VI. Avoid using logic. Stick to appeals to emotion. Logic won’t convince liberals or others who are considering becoming liberals. And our positions aren’t based on logic. Avoid logic like the plague.

VII. “Meghan’s Law” (added in response to Matt’s comment). When your opponent is winning the argument, pick up on some little point that they made and whine about it being a personal attack (or anything else that can distract from the conversation and instead twist the conversation around to some topic where you might stand a chance). Examples? You called me “fat” (even if they didn’t really) or “that sounds like a racist/homophobic/mysogenist/[insert some big word here]” and attack the person instead. You know that is where liberals excel, attacking the messenger. Named in honor of Meghan McCain. True, some might argue that this is merely a variation of Commandment X, but really, it is a clever way to actually misconstrue what your opponent says, make it sound like they said something, and then you can launch into personal attack mode yourself while claiming to be the victim. It is a less ham-handed approach to get to Commandment X than to just launch directly into name-calling.

VIII. Attack the intelligence of your opponents. Sarah Palin is just the latest in our long line of using this attack. GWB, Dan Quayle, Ronald Reagan, Gerald Ford, even war hero Eisenhower, hell, we even used that old line on Lincoln—we called him a monkey.

IX. Claim the high ground. Any possible high ground, by creating so-called noble reasons why our position is correct and the other side’s position is wrong. Examples? It’s not murder, it’s about freedom of choice, and those opposing abortion are trying to use government to tell women what they can do with their own bodies. Gay marriage is not about morality, it’s about giving gays equal rights to marry. Who can be against freedom and equal rights? When we protest, call it our Patriotic duty; when they protest Obama, call it un-American. When we dissent, it’s because we are bound by a sacred duty to stop the Republicans from steamrolling us; when they dissent, they are partisan hack obstructionists.

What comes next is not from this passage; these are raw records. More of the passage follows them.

Relaxed structures: CdZn2O3

In CdZn2O3, every Cd atom was replaced by Mg or Cu. Each began in the structure of CdZn2O3, and the atoms and the lattice relaxed within its symmetry.

MgZn2O3 (Cm), relaxed in PBEsol (VASP):
{"group": "Cm", "cell": {"a": 11.825, "b": 3.26, "c": 7.616, "beta": 104.27}, "sites": [["Mg", "2a", 0.1129, 0, 0.2213], ["Mg", "2a", 0.3921, 0, 0.2807], ["O", "2a", 0.0937, 0.5, 0.0734], ["O", "2a", 0.1503, 0.5, 0.6812], ["O", "2a", 0.2633, 0, 0.4035], ["O", "2a", 0.3157, 0, 0.0184], ["O", "2a", 0.4285, 0.5, 0.7387], ["O", "2a", 0.4854, 0.5, 0.3466], ["Zn", "2a", 0.0556, 0, 0.6095], ["Zn", "2a", 0.2207, 0.5, 0.9438], ["Zn", "2a", 0.2781, 0.5, 0.5545], ["Zn", "2a", 0.4431, 0, 0.8892]]}

MgZn2O3 (Cm), held on the lattice of CdZn2O3, relaxed in PBEsol (VASP):
{"group": "Cm", "cell": {"a": 12.164, "b": 3.329, "c": 8.062, "beta": 104.32}, "sites": [["Mg", "2a", 0.1121, 0, 0.2214], ["Mg", "2a", 0.3907, 0, 0.2806], ["O", "2a", 0.0939, 0.5, 0.0714], ["O", "2a", 0.1515, 0.5, 0.6832], ["O", "2a", 0.2626, 0, 0.4036], ["O", "2a", 0.3173, 0, 0.0191], ["O", "2a", 0.4284, 0.5, 0.7373], ["O", "2a", 0.4864, 0.5, 0.3498], ["Zn", "2a", 0.0549, 0, 0.6083], ["Zn", "2a", 0.22, 0.5, 0.9416], ["Zn", "2a", 0.278, 0.5, 0.5559], ["Zn", "2a", 0.4435, 0, 0.8887]]}

Relaxed crystal structures

Mo5Mn6Si8 (Pnma), relaxed in r2SCAN:
{"group": "Pnma", "cell": {"a": 13.021, "b": 4.859, "c": 15.631}, "sites": [["Mo", "4c", 0.0474, 0.25, 0.0948], ["Mo", "4c", 0.1334, 0.25, 0.5415], ["Mo", "4c", 0.2533, 0.25, 0.9733], ["Mo", "4c", 0.3755, 0.25, 0.4975], ["Mo", "4c", 0.4306, 0.25, 0.6986], ["Mn", "4c", 0.1871, 0.25, 0.2492], ["Mn", "4c", 0.367, 0.25, 0.1505], ["Mn", "8d", 0.0605, 0.4998, 0.3782], ["Mn", "8d", 0.1355, 0.5025, 0.8245], ["Si", "4c", 0.0015, 0.25, 0.2497], ["Si", "4c", 0.0527, 0.25, 0.9357], ["Si", "4c", 0.0852, 0.25, 0.6974], ["Si", "4c", 0.2253, 0.25, 0.3973], ["Si", "4c", 0.2917, 0.25, 0.8084], ["Si", "4c", 0.4496, 0.25, 0.0146], ["Si", "8d", 0.2178, 0.5047, 0.1197]]}

W4MnSi3 (I4/mcm), relaxed in r2SCAN:
{"group": "I4/mcm", "cell": {"a": 9.588, "c": 4.813}, "sites": [["Mn", "4b", 0, 0.5, 0.25], ["W", "16k", 0.0789, 0.2252, 0], ["Si", "4a", 0, 0, 0.25], ["Si", "8h", 0.1602, 0.6602, 0]]}

MnRuSi (P-62m), relaxed in r2SCAN:
{"group": "P-62m", "cell": {"a": 6.655, "c": 3.155}, "sites": [["Mn", "3g", 0.6051, 0, 0.5], ["Ru", "3f", 0.2673, 0, 0], ["Si", "2c", "1/3", "2/3", 0], ["Si", "1b", 0, 0, 0.5]]}

MnRhSi (P-62m), relaxed in r2SCAN:
{"group": "P-62m", "cell": {"a": 6.361, "c": 3.546}, "sites": [["Mn", "3g", 0.5929, 0, 0.5], ["Rh", "3f", 0.2576, 0, 0], ["Si", "2c", "1/3", "2/3", 0], ["Si", "1b", 0, 0, 0.5]]}

Mn3RuIr2Si3 (Amm2), relaxed in r2SCAN:
{"group": "Amm2", "cell": {"a": 3.48, "b": 11.123, "c": 6.467}, "sites": [["Mn", "2b", 0.5, 0, 0.594], ["Mn", "4e", 0.5, 0.2994, 0.7042], ["Ir", "4d", 0, 0.1304, 0.869], ["Ru", "2a", 0, 0, 0.2594], ["Si", "4d", 0, 0.3336, 0.0002], ["Si", "2b", 0.5, 0, -0.0012]]}

MnPtSi (P-62m), relaxed in r2SCAN:
{"group": "P-62m", "cell": {"a": 6.368, "c": 3.713}, "sites": [["Mn", "3g", 0.5886, 0, 0.5], ["Pt", "3f", 0.2602, 0, 0], ["Si", "2c", "1/3", "2/3", 0], ["Si", "1b", 0, 0, 0.5]]}

Sc2TiMn3Si3 (Amm2), relaxed in r2SCAN:
{"group": "Amm2", "cell": {"a": 3.813, "b": 11.352, "c": 6.533}, "sites": [["Ti", "2b", 0.5, 0, 0.582], ["Sc", "4e", 0.5, 0.2892, 0.7105], ["Mn", "4d", 0, 0.12, 0.8744], ["Mn", "2a", 0, 0, 0.2424], ["Si", "4d", 0, 0.3404, 0.0008], ["Si", "2b", 0.5, 0, 0.9914]]}

MnRhSi (Pnma), relaxed in r2SCAN:
{"group": "Pnma", "cell": {"a": 6.094, "b": 3.817, "c": 7.176}, "sites": [["Mn", "4c", 0.027, 0.25, 0.1808], ["Rh", "4c", 0.1611, 0.25, 0.5639], ["Si", "4c", 0.7736, 0.25, 0.6229]]}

X. Call your opponents names. Never let a day go by without calling a conservative or a Republican a Nazi, a fascist, a Neanderthal, a bigot (a narrow-minded bigot is even better!), a knuckle-dragger, a misogynist, a hypocrite, or similar term. They will spend all their time defending themselves instead of ripping our positions to shreds. Last but not least, if you find yourself losing the argument with a conservative, never hesitate to call them a racist.

[Remember, children: It isn't cowardly to avoid a fight you can't win. And it is a crime to lose an argument that you could have won if only you would have used one or more of these Commandments. Now resume Mau-Mauing!]